- [What is needed] Set down the full listing exactly, character for character.
--- Provided material ---
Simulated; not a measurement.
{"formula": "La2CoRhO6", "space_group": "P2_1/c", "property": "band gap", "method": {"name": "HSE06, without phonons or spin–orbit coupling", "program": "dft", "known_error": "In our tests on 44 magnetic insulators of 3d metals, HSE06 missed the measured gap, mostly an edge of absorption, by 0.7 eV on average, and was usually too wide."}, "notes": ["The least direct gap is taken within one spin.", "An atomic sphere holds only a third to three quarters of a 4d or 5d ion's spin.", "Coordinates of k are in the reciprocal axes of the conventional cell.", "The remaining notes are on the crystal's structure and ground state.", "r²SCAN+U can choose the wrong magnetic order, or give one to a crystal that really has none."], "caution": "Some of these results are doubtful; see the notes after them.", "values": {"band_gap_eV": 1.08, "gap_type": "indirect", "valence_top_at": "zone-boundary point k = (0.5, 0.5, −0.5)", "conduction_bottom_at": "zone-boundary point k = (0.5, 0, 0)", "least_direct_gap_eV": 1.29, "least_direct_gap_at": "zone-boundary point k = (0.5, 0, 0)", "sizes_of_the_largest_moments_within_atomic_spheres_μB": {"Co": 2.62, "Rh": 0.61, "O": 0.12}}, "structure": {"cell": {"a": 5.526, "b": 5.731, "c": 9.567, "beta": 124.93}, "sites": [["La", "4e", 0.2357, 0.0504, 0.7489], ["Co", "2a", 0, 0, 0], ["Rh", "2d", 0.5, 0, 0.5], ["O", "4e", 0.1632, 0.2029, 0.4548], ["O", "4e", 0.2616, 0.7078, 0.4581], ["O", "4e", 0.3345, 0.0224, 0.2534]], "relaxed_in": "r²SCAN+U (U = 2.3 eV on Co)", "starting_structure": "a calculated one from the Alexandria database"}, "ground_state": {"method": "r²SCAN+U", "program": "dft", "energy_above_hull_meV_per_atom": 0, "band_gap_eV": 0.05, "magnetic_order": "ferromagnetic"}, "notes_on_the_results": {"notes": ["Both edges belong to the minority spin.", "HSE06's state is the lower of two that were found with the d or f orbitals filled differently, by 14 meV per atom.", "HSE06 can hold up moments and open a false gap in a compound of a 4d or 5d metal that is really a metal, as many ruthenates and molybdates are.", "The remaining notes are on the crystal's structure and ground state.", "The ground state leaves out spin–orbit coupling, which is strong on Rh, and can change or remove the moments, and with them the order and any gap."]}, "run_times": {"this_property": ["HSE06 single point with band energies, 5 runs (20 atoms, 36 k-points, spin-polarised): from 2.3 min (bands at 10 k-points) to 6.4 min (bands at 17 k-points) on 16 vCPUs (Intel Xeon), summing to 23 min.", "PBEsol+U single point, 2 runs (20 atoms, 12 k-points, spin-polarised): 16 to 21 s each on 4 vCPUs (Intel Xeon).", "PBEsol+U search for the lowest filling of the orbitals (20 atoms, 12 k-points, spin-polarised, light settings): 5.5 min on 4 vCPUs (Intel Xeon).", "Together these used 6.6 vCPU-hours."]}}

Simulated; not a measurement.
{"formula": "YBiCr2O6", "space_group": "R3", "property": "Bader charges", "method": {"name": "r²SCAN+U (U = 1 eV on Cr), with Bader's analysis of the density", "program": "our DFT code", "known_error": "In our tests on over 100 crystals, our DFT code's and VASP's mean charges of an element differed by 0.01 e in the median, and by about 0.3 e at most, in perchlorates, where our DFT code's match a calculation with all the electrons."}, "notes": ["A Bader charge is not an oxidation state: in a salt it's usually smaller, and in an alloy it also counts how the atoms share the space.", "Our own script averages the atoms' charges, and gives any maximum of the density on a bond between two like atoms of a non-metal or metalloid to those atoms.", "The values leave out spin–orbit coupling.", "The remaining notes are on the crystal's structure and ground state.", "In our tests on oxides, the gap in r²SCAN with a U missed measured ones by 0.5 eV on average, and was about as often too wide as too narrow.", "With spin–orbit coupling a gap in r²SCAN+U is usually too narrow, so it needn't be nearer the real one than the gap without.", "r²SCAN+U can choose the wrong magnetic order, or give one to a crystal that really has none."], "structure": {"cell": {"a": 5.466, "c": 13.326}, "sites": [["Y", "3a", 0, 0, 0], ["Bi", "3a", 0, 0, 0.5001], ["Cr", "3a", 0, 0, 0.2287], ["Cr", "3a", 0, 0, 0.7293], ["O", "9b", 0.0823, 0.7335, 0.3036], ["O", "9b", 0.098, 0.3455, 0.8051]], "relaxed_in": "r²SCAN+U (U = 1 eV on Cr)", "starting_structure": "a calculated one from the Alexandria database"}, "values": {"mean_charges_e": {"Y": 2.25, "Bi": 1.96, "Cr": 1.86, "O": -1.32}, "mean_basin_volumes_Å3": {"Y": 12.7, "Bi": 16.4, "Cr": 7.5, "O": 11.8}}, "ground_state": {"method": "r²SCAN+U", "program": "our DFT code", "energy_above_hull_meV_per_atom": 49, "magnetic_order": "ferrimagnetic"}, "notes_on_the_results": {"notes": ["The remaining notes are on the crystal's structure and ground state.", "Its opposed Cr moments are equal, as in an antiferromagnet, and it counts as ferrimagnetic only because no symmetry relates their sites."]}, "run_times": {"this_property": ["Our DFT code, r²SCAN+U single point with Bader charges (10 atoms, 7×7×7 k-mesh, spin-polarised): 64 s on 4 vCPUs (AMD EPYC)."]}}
---
- [Solution for this task]
Simulated; not a measurement.
{"formula": "La2CoRhO6", "space_group": "P2_1/c", "property": "band gap", "method": {"name": "HSE06, without phonons or spin–orbit coupling", "program": "dft", "known_error": "In our tests on 44 magnetic insulators of 3d metals, HSE06 missed the measured gap, mostly an edge of absorption, by 0.7 eV on average, and was usually too wide."}, "notes": ["The least direct gap is taken within one spin.", "An atomic sphere holds only a third to three quarters of a 4d or 5d ion's spin.", "Coordinates of k are in the reciprocal axes of the conventional cell.", "The remaining notes are on the crystal's structure and ground state.", "r²SCAN+U can choose the wrong magnetic order, or give one to a crystal that really has none."], "caution": "Some of these results are doubtful; see the notes after them.", "values": {"band_gap_eV": 1.08, "gap_type": "indirect", "valence_top_at": "zone-boundary point k = (0.5, 0.5, −0.5)", "conduction_bottom_at": "zone-boundary point k = (0.5, 0, 0)", "least_direct_gap_eV": 1.29, "least_direct_gap_at": "zone-boundary point k = (0.5, 0, 0)", "sizes_of_the_largest_moments_within_atomic_spheres_μB": {"Co": 2.62, "Rh": 0.61, "O": 0.12}}, "structure": {"cell": {"a": 5.526, "b": 5.731, "c": 9.567, "beta": 124.93}, "sites": [["La", "4e", 0.2357, 0.0504, 0.7489], ["Co", "2a", 0, 0, 0], ["Rh", "2d", 0.5, 0, 0.5], ["O", "4e", 0.1632, 0.2029, 0.4548], ["O", "4e", 0.2616, 0.7078, 0.4581], ["O", "4e", 0.3345, 0.0224, 0.2534]], "relaxed_in": "r²SCAN+U (U = 2.3 eV on Co)", "starting_structure": "a calculated one from the Alexandria database"}, "ground_state": {"method": "r²SCAN+U", "program": "dft", "energy_above_hull_meV_per_atom": 0, "band_gap_eV": 0.05, "magnetic_order": "ferromagnetic"}, "notes_on_the_results": {"notes": ["Both edges belong to the minority spin.", "HSE06's state is the lower of two that were found with the d or f orbitals filled differently, by 14 meV per atom.", "HSE06 can hold up moments and open a false gap in a compound of a 4d or 5d metal that is really a metal, as many ruthenates and molybdates are.", "The remaining notes are on the crystal's structure and ground state.", "The ground state leaves out spin–orbit coupling, which is strong on Rh, and can change or remove the moments, and with them the order and any gap."]}, "run_times": {"this_property": ["HSE06 single point with band energies, 5 runs (20 atoms, 36 k-points, spin-polarised): from 2.3 min (bands at 10 k-points) to 6.4 min (bands at 17 k-points) on 16 vCPUs (Intel Xeon), summing to 23 min.", "PBEsol+U single point, 2 runs (20 atoms, 12 k-points, spin-polarised): 16 to 21 s each on 4 vCPUs (Intel Xeon).", "PBEsol+U search for the lowest filling of the orbitals (20 atoms, 12 k-points, spin-polarised, light settings): 5.5 min on 4 vCPUs (Intel Xeon).", "Together these used 6.6 vCPU-hours."]}}

Simulated; not a measurement.
{"formula": "YBiCr2O6", "space_group": "R3", "property": "Bader charges", "method": {"name": "r²SCAN+U (U = 1 eV on Cr), with Bader's analysis of the density", "program": "our DFT code", "known_error": "In our tests on over 100 crystals, our DFT code's and VASP's mean charges of an element differed by 0.01 e in the median, and by about 0.3 e at most, in perchlorates, where our DFT code's match a calculation with all the electrons."}, "notes": ["A Bader charge is not an oxidation state: in a salt it's usually smaller, and in an alloy it also counts how the atoms share the space.", "Our own script averages the atoms' charges, and gives any maximum of the density on a bond between two like atoms of a non-metal or metalloid to those atoms.", "The values leave out spin–orbit coupling.", "The remaining notes are on the crystal's structure and ground state.", "In our tests on oxides, the gap in r²SCAN with a U missed measured ones by 0.5 eV on average, and was about as often too wide as too narrow.", "With spin–orbit coupling a gap in r²SCAN+U is usually too narrow, so it needn't be nearer the real one than the gap without.", "r²SCAN+U can choose the wrong magnetic order, or give one to a crystal that really has none."], "structure": {"cell": {"a": 5.466, "c": 13.326}, "sites": [["Y", "3a", 0, 0, 0], ["Bi", "3a", 0, 0, 0.5001], ["Cr", "3a", 0, 0, 0.2287], ["Cr", "3a", 0, 0, 0.7293], ["O", "9b", 0.0823, 0.7335, 0.3036], ["O", "9b", 0.098, 0.3455, 0.8051]], "relaxed_in": "r²SCAN+U (U = 1 eV on Cr)", "starting_structure": "a calculated one from the Alexandria database"}, "values": {"mean_charges_e": {"Y": 2.25, "Bi": 1.96, "Cr": 1.86, "O": -1.32}, "mean_basin_volumes_Å3": {"Y": 12.7, "Bi": 16.4, "Cr": 7.5, "O": 11.8}}, "ground_state": {"method": "r²SCAN+U", "program": "our DFT code", "energy_above_hull_meV_per_atom": 49, "magnetic_order": "ferrimagnetic"}, "notes_on_the_results": {"notes": ["The remaining notes are on the crystal's structure and ground state.", "Its opposed Cr moments are equal, as in an antiferromagnet, and it counts as ferrimagnetic only because no symmetry relates their sites."]}, "run_times": {"this_property": ["Our DFT code, r²SCAN+U single point with Bader charges (10 atoms, 7×7×7 k-mesh, spin-polarised): 64 s on 4 vCPUs (AMD EPYC)."]}}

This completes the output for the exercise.